Even though tender offers and other business combination transactions may involve only non-U.S. companies, such transactions may nonetheless be subject to various U.S. laws and regulations, including U.S. federal securities laws and regulations. The application of U.S. federal securities laws and regulations generally depends on how the transaction is structured, whether any of the companies is subject to U.S. securities law reporting obligations, and whether any of the companies’ security holders are located or resident in the United States. This panel will provide an overview of U.S. federal securities laws and regulations applicable to cross-border tender offers and other business combination transactions involving, in the case of a tender offer, a "target" or, in the case of a business combination transaction not involving a tender offer, a "subject company" that is organized in a jurisdiction outside the United States. This panel will provide practitioners and other interested persons with a general guide regarding the substance and scope of the principal U.S. federal securities laws and regulations a practitioner might encounter in such transactions.

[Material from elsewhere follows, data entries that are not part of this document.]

{"compound": "MgCu₂SiS₄", "space_group": "Pmn2₁", "system": "Mo-on-Si substitution, 1 in 4", "method": "r2SCAN+rVV10", "net spin magnetic moment per cell [μB]": 2, "highest spin magnetic moment among all atomic sites [μB]": 1.274}
{"compound": "BaCu₂O₂", "space_group": "I4₁/amd", "system": "Mn-on-Cu substitution, 1 in 12", "method": "PBEsol", "net spin magnetic moment per cell [μB]": 4, "highest spin magnetic moment among all atomic sites [μB]": 3.230}
{"compound": "C14 Be₂W", "system": "Cr-on-W substitution, 1 in 12", "method": "r²SCAN", "unit-cell edge length a [Å]": 4.422, "lattice constant c [Å]": 7.270, "mean dopant-site bond length (CN = 16) [Å]": 2.608, "relative change in mean atomic volume [%]": -1.296}
{"compound": "chalcopyrite cadmium silicon arsenide", "system": "Zr-on-Cd substitution, 1 in 8", "method": "r2SCAN+D3(BJ)-ATM", "substitution energy [eV]": 0.6}
{"compound": "Ti₂ZnN", "space_group": "Cmcm", "system": "(001)-oriented surface, 8.3 Å film", "method": "PBEsol", "electronic density of states near the Fermi level (within about 0.2 eV) [states/eV per atom]": 0.722}
{"compound": "Ga₆Al₂N₅P₃", "space_group": "Pm", "system": "Ge-on-P substitution (site 1 of 3), 1 in 6", "method": "HSE06", "remark": "doubtful: the cell isn't fully relaxed", "calculated gap between the highest occupied and lowest unoccupied levels [eV]": 0.000}
{"compound": "Mg8Bi", "space_group": "I4/mmm", "system": "(101) surface, 12.1 Å film", "method": "HSEsol+SOC", "electron work function [eV]": 3.5}
{"compound": "InAl₄PAs₄", "space_group": "Cm", "system": "(010)-oriented surface, 6.1 Å film", "method": "PBEsol", "CBM depth below vacuum [eV]": 5.0}
{"compound": "Ba₂ZrTiO₆", "space_group": "P4mm", "system": "Ta-on-Zr substitution, 1 in 4", "lab value": "undoped Ba2ZrTiO6 (alloy, Pm-3m): band gap = 3.3 eV (diffuse reflectance)", "method": "DD-PBE0", "remark": "doubtful: the k-mesh, or the interpolation on it, may be too coarse", "calculated widest band gap in the vicinity of the Fermi level [eV]": 3.820}
{"compound": "Mg₂RuCoSb₂", "space_group": "C2/c", "system": "neutral antisite Mg on the Co sublattice, 24-atom cell, from the pure elements", "method": "r²SCAN", "remark": "doubtful: it includes the strain energy of another functional's geometry", "formation energy E_f [eV]": 0.4}
{"compound": "Hf₂Zr₃C₂N₃", "space_group": "Cm", "system": "neutral missing N atom (site 3 of 3), 30-atom cell, from the pure elements", "method": "PBEsol", "formation energy E_f [eV]": 3.1}
{"compound": "CrRh", "space_group": "P4/mmm", "method": "r²SCAN", "unit-cell edge length a [Å]": 2.627, "lattice constant c [Å]": 3.653}
{"compound": "Al2O3", "space_group": "P63/mmc", "system": "(10-10) surface, 10.5 Å film", "method": "HSE06", "mean distance to the closest neighbouring atom [Å]": 1.823, "z_max − z_min of the slab's atomic positions [Å]": 9.452, "minimum distance between any two atoms [Å]": 1.694}
{"compound": "Ti₅Nb₄", "space_group": "Fmmm", "method": "HSE06", "formation energy from the elements [eV atom⁻¹]": 0.1}
{"compound": "MnFe₂Ni₃", "space_group": "P4/nmm", "method": "r²SCAN", "remark": "doubtful: it relaxed to a cell whose proportions differ from the given one's by over 8%", "net magnetization [Bohr magnetons per atom]": 2.0}
{"compound": "Zr₃MnAl₃Si₂", "space_group": "P6̄2m", "method": "SevenNet-l3i5 (machine-learned potential)", "atomic volume [Å³/atom]": 17}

“Tender offer” refers generally to an offer by a bidder company to acquire shares of another company, whether for cash, securities, or a combination of the two, which is made directly to security holders of the target company and may or may not be supported by management of the target company; references to a “business combination transaction” mean a combination of two entities’ businesses by means of a tender offer or otherwise.
A fundamental goal of the U.S. securities laws is the protection of U.S. investors. The Commission has historically taken the view that U.S. securities laws potentially apply to any transaction that is conducted in the United States or that employs U.S. jurisdictional means.